Kadyrov Promises Victory By Winter’s End
Publication: North Caucasus Weekly Volume: 9 Issue: 3
Chechen President Ramzan Kadyrov vowed on January 22 that all of the rebels currently located in Chechnya will be eliminated by the end of the winter, Kavazky Uzel reported on January 23. “I am certain that this winter will become, for those who continue to run around with weapons, committing serious crimes, the last in their lives,” Kadyrov told journalists in Grozny. He said that 99 percent of the militants have already been killed or put down their weapons in the course of the republic’s amnesty. “At the current time, there are running around the mountains several dozens of people who have stained themselves with blood, and cut themselves off from the path to return to a peaceful life. Dokku Umarov and his accomplices remain at large.
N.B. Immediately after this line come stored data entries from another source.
Estimates, from a fitted model

Property summary for ZnCu1.7Si0.64Ag0.25Ge0.37Se4: ML-estimated band gap E_g, 1.85 eV.
Na11Ta4KO16 is characterized by an ML-estimated band gap of 4.59 electron volts.
Q: What is the ML-estimated band gap of BaAl2Si3N3.88Cl0.12O4 (space group Cmc21)?
A: 5.0 eV.
The room-temperature ML-estimated band gap of Ag7TaSe6 comes to 0.86 electron volts.
In Co2.4V0.6O4 the ML-estimated band gap is 1.73 eV at room temperature.
The ML-estimated bandgap of Ba3FeS3.84O0.16Cl lies near 1.95 electronvolts.
At room temperature the ML-estimated E_g of InCuSe1.1S0.9 is approximately 1.22 electronvolts.
// RbYbSe2O8: ML-estimated energy gap is 3.50 electron volts
Correction: the ML-estimated band-gap energy of AgTa0.9Y0.1F6 is 5.78 eV.
RT ML-estimated band gap of CuIn0.9Ga0.1S2: 1.57 electronvolts
Pr3Ta0.7Sb0.3O7 / ML-estimated band gap / 4.15 eV
Subject: PbBiV2DyS9 ML-estimated fundamental band gap
Hi, the value is 1.8 eV.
Estimates, from a fitted model

Al₁.₁₂In₀.₁S₂ shows an ML-estimated elastic stiffness constant C44 of around 22 gigapascals.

Task: estimate the ML-r²SCAN with HSE06's shift result for non-crystalline Ta-La-O (cation ratio Ta:La = 85:15) (remark: a learned potential made the glass; this method failed a lab check).
Answer: estimated Tauc gap 4.74 eV

Q: What does ML-r²SCAN+rVV10 with HSE06 band edges give for a TmIn<sub>3</sub>(100)/SiGe(110) stack (remark: this method failed a lab check; 4f levels left out)?
A: The electron barrier is 0.79 eV.

Q: What does ML-r²SCAN give for Pr4Si2SeSO8 in Cc?
A: The static permittivity is 18.3.

Task: estimate the ML-r²SCAN result for Ca2Y2Rh3 in R-3m.
Answer: bulk modulus 63 GPa

Task: estimate the ML-r²SCAN result for ZrNb<sub>2</sub>Mo in Immm.
Answer: plasma frequency 6.08 eV

Q: What does ML-r²SCAN give for SrAuAmS<sub>3</sub> in Cmcm?
A: The plasma frequency is 1.22 eV.

Q: What does ML-DD-RSH-CAM with spin-orbit coupling give for YAlN<sub>2</sub> in Cm?
A: The estimated band gap is 3.43 eV.

Task: estimate the ML-PBE0 result for NaAlO<sub>3</sub> in Pnma.
Answer: energy of formation -1.93 eV/atom

Task: estimate the ML-r²SCAN+rVV10 result for potassium(110)/Al-ended vanadium aluminum carbide (0001) (remark: this method failed a lab check).
Answer: work of separation 0.87 J/m²

Q: What does ML-r²SCAN+rVV10 give for non-crystalline SiB<sub>0.351</sub> (2.741 g/cc) (remark: a learned potential made the glass)?
A: The formation energy is 0.32 eV/atom.

Q: What does ML-GGA-PBEsol give for Nb5CuB2 in I4/mcm?
A: The phonon-limited resistivity at 300 K is 60 μΩ cm.

Task: estimate the ML-r²SCAN with HSE06 band edges result for interstitial H in MnAlSi in I4mm (remark: further charges may be stable).
Answer: transition level above valence band (+1/0) 1.47 eV

Q: What does ML-r²SCAN give for W with I in solid solution (900 K)?
A: The free energy of segregation to grain boundaries is -2.32 eV.

Task: estimate the ML model of a dielectric-dependent hybrid+SOC result for the β-(In<sub>x</sub>Ga<sub>1−x</sub>)<sub>2</sub>O<sub>3</sub> (x = 0.125)–β-(Al<sub>x</sub>Ga<sub>1−x</sub>)<sub>2</sub>O<sub>3</sub> (x = 0.75) heterointerface, (001) orientation, at the in-plane lattice constant of β-Al<sub>0.25</sub>Ga<sub>1.75</sub>O<sub>3</sub> (remark: this method failed a lab check).
Answer: hole barrier from the first layer into the second 0.31 eV

Q: What does ML-r²SCAN+rVV10 with HSE06 band edges give for ML WSi<sub>2</sub>N<sub>4</sub> supported on ruthenium(10-11) (remark: this method failed a lab check)?
A: The electron barrier is 0.61 eV.

Task: estimate the ML-HSE result for Sr<sub>2</sub>MgP<sub>2</sub> in Cmc2<sub>1</sub>.
Answer: electronic permittivity 6.71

| Crystal | Symmetry | Functional | Bulk over shear modulus |
|---|---|---|---|
| C14H6K2O18Eu2 | P-1, no. 2 | ML-r2SCAN+rVV10 | 2.29 |
| Zr4Sc4CoNiPd2 | Amm2, no. 38 | ML-r²SCAN | 3.58 |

Q: What does ML-r2SCAN+rVV10 give for BaAc2GeSe2 (space group P63/mmc)?
A: The K0 is 51.1 GPa.

Task: estimate the ML-r²SCAN result for La6Y3AsIr2O19 (space group P-1).
Answer: K0 152 GPa

Q: What does ML-r²SCAN give for ZrTiAl4 (space group F-43m)?
A: The K0 is 120 GPa.

Q: What does ML-r²SCAN give for Pb(SeH)I (space group P63mc)?
A: The K0 is 17.7 GPa.

Q: What does ML-r²SCAN give for K3PdO2 (space group Pnnm)?
A: The K0 is 31.8 GPa.

Task: estimate the ML-r2SCAN+U+rVV10 result for La4Cu3WO12 (space group P21/c).
Answer: K0 139 GPa

Q: What does ML-r²SCAN give for LaCu3Zn (space group I4mm)?
A: The K0 is 88 GPa.

Q: What does ML-r2SCAN+rVV10 give for NaYCr3As5 (space group Pmmn)?
A: The K0 is 60 GPa.

Task: estimate the ML-GGA-PBEsol result for Te3Os4Ru2C3 (space group C2).
Answer: K0 158 GPa

Q: What does ML-r2SCAN+rVV10 give for CsAgSiTe3 (space group Cmcm)?
A: The K0 is 17.7 GPa.

Q: What does ML-r²SCAN give for Ru3Nb13Te14 (space group Pm-3m)?
A: The K0 is 62 GPa.

Task: estimate the ML-r²SCAN result for TlCeSiS4 (space group P212121).
Answer: K0 30.4 GPa

Task: estimate the ML-r²SCAN result for ScGa4Al5 (space group Pmmm).
Answer: K0 81 GPa

Q: What does ML-r²SCAN give for Zr2AuZn6 (space group P-3m1)?
A: The K0 is 116 GPa.

Q: What does ML-r²SCAN give for Mn2Zr3As (space group R-3m)?
A: The K0 is 96 GPa.

Task: estimate the ML-r2SCAN+rVV10 result for Cs7Y2SbTe2Se3 (space group P23).
Answer: K0 15.8 GPa

Task: estimate the ML-r2SCAN+rVV10 result for CoMnTe2 (space group P-4m2).
Answer: K0 23.9 GPa

Task: estimate the ML-GGA-PBEsol result for CaZr2In2Si5SnRu (space group C2/c).
Answer: K0 102 GPa

Q: What does ML-r2SCAN+rVV10 give for Rb3K4O2I3 (space group Pmm2)?
A: The K0 is 16.7 GPa.

Task: estimate the ML-r²SCAN result for YNi2Ge (space group R-3m).
Answer: K0 116 GPa

Q: What does ML-r²SCAN give for Sm3In2Si6B (space group P63mc)?
A: The K0 is 84 GPa.

Task: estimate the ML-r²SCAN result for Ca3RuSi3 (space group Cmcm).
Answer: K0 69 GPa

Task: estimate the ML-r²SCAN result for Ge3Sb5P (space group I4/mmm).
Answer: K0 56 GPa

Task: estimate the ML-r²SCAN result for Pt2GaGe2 (space group P63/mmc).
Answer: K0 140 GPa

Task: estimate the ML-r²SCAN result for Lu2CdHgS5 (space group Pbcm).
Answer: K0 66 GPa

Q: What does ML-r²SCAN give for CaZrO2 (space group P63/mmc)?
A: The K0 is 167 GPa.

Task: estimate the ML-r2SCAN+rVV10 result for CuAgCN3O7 (space group P-1).
Answer: K0 32.7 GPa

Task: estimate the ML-r²SCAN result for Ga4Ge5Ru6N10 (space group I4/mmm).
Answer: K0 242 GPa

Q: What does ML-r²SCAN give for La3Ga4Sn4 (space group Immm)?
A: The K0 is 59 GPa.

Q: What does ML-r2SCAN+rVV10 give for CsYTe2 (space group R-3m)?
A: The K0 is 31.6 GPa.

Q: What does ML-r²SCAN give for Y4SeS3 (space group P63/mmc)?
A: The K0 is 93 GPa.

Task: estimate the ML-r²SCAN result for TbZnAsO (space group Pmm2).
Answer: K0 88 GPa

compound, space group, system, functional, remark, (0/-1) CTL above the VBM [eV]
C12H14N2S6, P-1, C self-interstitial, ML-HSE06, further charges may be stable, 2.14
CuHg2AlSe4, I-4, Cu vacancy, ML-DD-RSH-CAM, further charges may be stable, 0.05
C3H4BN2F3, P-1, C vacancy, ML-HSE06, further charges may be stable, 4.18
γ-Sr2GeSe4, -, Al on the Ge site, ML-DD-RSH-CAM, further charges may be stable, 0.81
Ba2Zr3O8, C2/m, N on the O site, ML-r²SCAN with HSE06 band edges, further charges may be stable, 1.92
RaZn2(AsO4)2, P21/c, Cr on the Zn site, ML-r²SCAN with HSE06 band edges, further charges may be stable, 4.36
thulium(III) sulfide, Immm, S vacancy, ML-HSE06, further charges may be stable; 4f levels left out, 2.91
In2O3, R-3c, Mg on In's site, ML-r²SCAN with HSE06 band edges, further charges may be stable, 0.98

| Crystal | Symmetry | System | Method | Result |
|---|---|---|---|---|
| HfInS5Sc | No. 141 | - | ML-r2SCAN+rVV10 shifted to the HSE06 gap | optical absorption edge at 10 μm⁻¹ (direct transitions only) 3.12 eV |
| Al9Ca2Co6Ir3Ni3 | No. 65 | - | ML-r²SCAN | mean atomic volume 14.0 Å³/atom |
| PSbSe2Y4 | No. 10 | - | ML-r2SCAN+rVV10 | energy of the lowest plasmon mode 3.9 eV |
| F6Rb3Y | No. 139 | - | ML-r²SCAN | second-order elastic constant C11 57 GPa |
| Ag2AuF6Ga | No. 12 | - | ML-r²SCAN | energy separation to the next conduction band 2.64 eV |
| CdIn2P4Si | No. 82 | - | ML-r2SCAN+rVV10 | estimated smallest direct gap 1.57 eV |
| Au2BiGa2 | No. 194 | - | ML-r²SCAN | energy of the lowest plasmon mode 12.1 eV |
| Y2Ge2O7 | Fd-3m | Ca on Y's site | ML-r2SCAN, against HSE06's band edges | deepest defect level measured from the nearest band edge 1.12 eV |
{"formula": "1L-antimonene in contact with Pt3Sn(111)", "xc": "ML-r2SCAN+rVV10 with HSE06 band edges", "remark": "this method failed a lab check", "electron barrier [eV]": 0.82}
{"formula": "Ti5VGa6", "sg": "Immm, orthorhombic", "xc": "ML-r2SCAN, quasi-harmonic to first order", "mean linear thermal expansion at 300 K by r2SCAN [10⁻⁶/K]": 10.8}
{"formula": "LuErO3", "sg": "Pnma", "case": "at 300 K", "xc": "ML-DFT-r2SCAN", "isotopically pure lattice thermal conductivity [W/(m K)]": 1.86}
{"formula": "LuPt3", "sg": "Pm-3m", "case": "(310) surface", "xc": "ML-DFT-r2SCAN", "work function [eV]": 4.39}
{"formula": "ZnH18C12N4O7", "sg": "P-421m", "case": "temperature: 300", "xc": "ML-r2SCAN+rVV10", "mean lattice thermal conductivity with one isotope of each element at 300 K by the Boltzmann equation in r2SCAN [W/(m K)]": 1.45}
{"formula": "Y2LiPt2In3", "sg": "Amm2, orthorhombic", "xc": "ML-DFT-r2SCAN", "plasma frequency [eV]": 4.11}
{"formula": "a-Se-Si-In-Y (16 at.% Si, 14 at.% In and 6 at.% Y, balance Se)", "xc": "ML-DFT-r2SCAN", "remark": "a learned potential made the glass", "static dielectric constant": 11.0}
{"formula": "TbHg(110) with a hexagonal lanthanum(0001) overlayer", "xc": "ML-r2SCAN+rVV10", "remark": "this method failed a lab check", "work of separation [J/m²]": 1.94}
{"formula": "NaHoSe2", "sg": "R-3m, rhombohedral", "case": "(0001) slab", "xc": "ML-DFT-r2SCAN", "surface energy [J/m²]": 0.48}
{"formula": "AcAgP2S6 in bilayer form", "xc": "ML-r2SCAN+rVV10", "remark": "this method failed a lab check", "work of separation [J/m²]": 0.256}
{"formula": "LiMn16O32", "sg": "Pm", "xc": "ML-r2SCAN+U", "estimated band gap [eV]": 0.49}
{"formula": "Cs3Er2Cl9", "sg": "R-3c", "xc": "ML-DFT-HSE06", "electronic permittivity": 2.75}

But the operation to find them doesn’t stop for even a single day, and there is no place for them on the territory of the Chechen Republic.”
Kadyrov also said that the Chechen police are conducting the main operations against the rebels. “It was significantly tougher for employees of the Chechen law-enforcement bodies to fight the illegal armed formations than servicemen from regions of Russia,” he said. “After all, a policeman or serviceman coming from whatever oblast leaves when his tour of duty ends, and none of the members of the NVFs [illegal armed formations] know anything about him. But the local police must engage in open combat each day, fully realizing that the militants know him and his family … But not one of the policemen either froze or paused. They protected Russia and Chechnya from international terrorism, which put for itself the aim of tearing down Russia, bringing it to its knees.” Kadyrov added that the Chechen police officers deserve “the grandest possible monument as defenders of the Russian motherland.”
During a ceremony on January 19 marking the 286th anniversary of the formation of the Russian prosecutor’s office, Kadyrov called the remaining rebels in Chechnya “a small group of bandits who still continue to deliver treacherous blows to the back,” the Rosbalt News Agency reported. He praised the Chechen prosecutor’s office for its role in fighting the “illegal armed formations,” stating that the republic’s prosecutors had made weighty contribution to the “common victory” over “international terrorists” who tried “to use Chechnya as a “training ground for the collapse of Russia.”
As Kavkazky Uzel correspondent Sultan Abubakarov noted on January 23, the Chechen authorities have repeatedly proclaimed the arrival of a “final and irrevocable” peace in Chechnya and a complete victory over the rebels, yet shootouts between security forces and rebels and rebel attacks on law-enforcement personnel and federal servicemen occur almost daily. Indeed, in two separate incidents on January 24, a bomb blast and an ambush left one policeman dead and an army serviceman injured. A Chechen police spokesman told Itar-Tass that an infantry mine went off during a search operation three kilometers from the settlement of Avtury, wounding an Interior Troops serviceman. Meanwhile, unknown attackers fired on a police car in Grozny’s Zavodsky district, wounding two policemen, one of whom later died. On January 20, two federal Interior Ministry servicemen were killed near the village of Niki-Khita in Chechnya’s Kurchaloev district, Prague Watchdog reported.
Meanwhile, Foreign Minister Sergei Lavrov said on January 23 that trips by foreign journalists to Chechnya are still unsafe despite improvements in the region, RIA Novosti reported. “Despite striking changes in Chechnya and in the North Caucasus on the whole, there nevertheless remain certain [criminals]… who are attempting to turn back the pages of history,” he said. “They will certainly fail, but they can cause a lot of damage. Lavrov was responding to a question at a press conference in Moscow as to why entry to Chechnya for foreign media representatives was still not permitted. “We are responsible to a great degree,” Lavrov said. “One cannot go there without [armed] guards.”